With Federal IT budgets under constant pressure, more and more CIOs are drawn to the concept of cost chargeback, wherein IT costs are charged back to the user departments on whose behalf they were incurred. The expectation is that chargebacks limit the seemingly endless growth of IT overhead expense. Although, IT chargeback seems logical on the surface, it is not a panacea for IT spending control, and implementation is fraught with peril. Improper application of a chargeback program can have dramatic impacts on behavior, leading to duplication of IT development efforts, non-optimization of IT resources, and server and database growth, some of the very activities that IT chargeback is implemented to prevent.

Bob Svec, president of TSL, a chargeback consultancy in Parsippany, New Jersey, looks at chargeback in the context of centralization versus decentralization. Chargeback, asserts Svec, "offers the best of both worlds. You've got the efficiencies of centralization, combined with the ability to let people see what they are getting, and how much they are paying for it." Other consultants have quickly adopted chargeback and promote its value while numerous vendors, such as AcornSystems, have developed software that accurately tracks IT costs. However, many CIOs have found IT chargeback to be a political nightmare, and capturing IT costs is much more complicated and costly that it would initially appear.

There are many methods to allocate IT costs to business units. Many CIOs have found that it is difficult to allocate accurately all costs because there are many shared systems and other fundamental infrastructure components, such as security features ( i.e., firewalls and encryption/decryption devices), telecommunications hardware, switches, routers, etc. As a result, many organizations have adopted a hybrid of the various chargeback methods.

According to Project Performance Corporation, a McLean, Virginia, based consulting firm, the most common chargeback techniques include the following.

  1. Non-IT-Based Chargeback: IS charges back all IT costs across various business units based on a predetermined formula.
  2. IT-Based Chargeback
    1. Subscription Pricing: IS charges costs back on a fixed basis, using a specific metric as a divisor for associated IT costs without regard to consumption.
    2. Measured Usage: IS charges costs back based strictly on use of IT resources.
    3. Direct Chargeback: All costs are charged back to the business unit that "owns" the service, regardless of usage patterns.
  3. Fee-Based Chargeback
    1. Tiered Flat Fee: IS charges costs back based on service-level differences.
    2. Negotiated Flat Fee: IS charges costs back based on an annual study of the IT resources used by each business unit.
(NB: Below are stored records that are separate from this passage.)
# Approximate values from a learned model for materials that may not exist (not calculations)

Crystal; Space group; Theory; J_s [T]
Co5Fe4Zn; #47; ML-DFT-r2SCAN; 2.06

Sc3Ag4Ge4 in Fm-3m by ML-r2SCAN+rVV10 -> bulk modulus B 101 GPa
Sr7CaAlPdAu5 in P4/mmm by ML-r2SCAN -> bulk modulus B 38 GPa
Ga5Ge2Bi in C2/m by ML-r2SCAN -> bulk modulus B 48 GPa
Ba2O(SeO4) in P21/c by ML-r2SCAN+rVV10 -> bulk modulus B 49 GPa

At the ML-r²SCAN level, PaKGeO5 (C2/c) shows a m_h* of 2.42 m_e.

For any chargeback method to be effective, it must be simple, fair, predictable, and controllable-otherwise the IT chargeback program will likely fail. It also is important to note that IT chargeback in itself does not reduce IT costs; in fact, it increases costs because of the additional costs associated with maintaining the chargeback program. Therefore, it is paramount that the chargeback program be linked tightly to the overall IT strategy so that the information generated by the program changes behaviors within the organization to control overall IT costs and improve efficiency.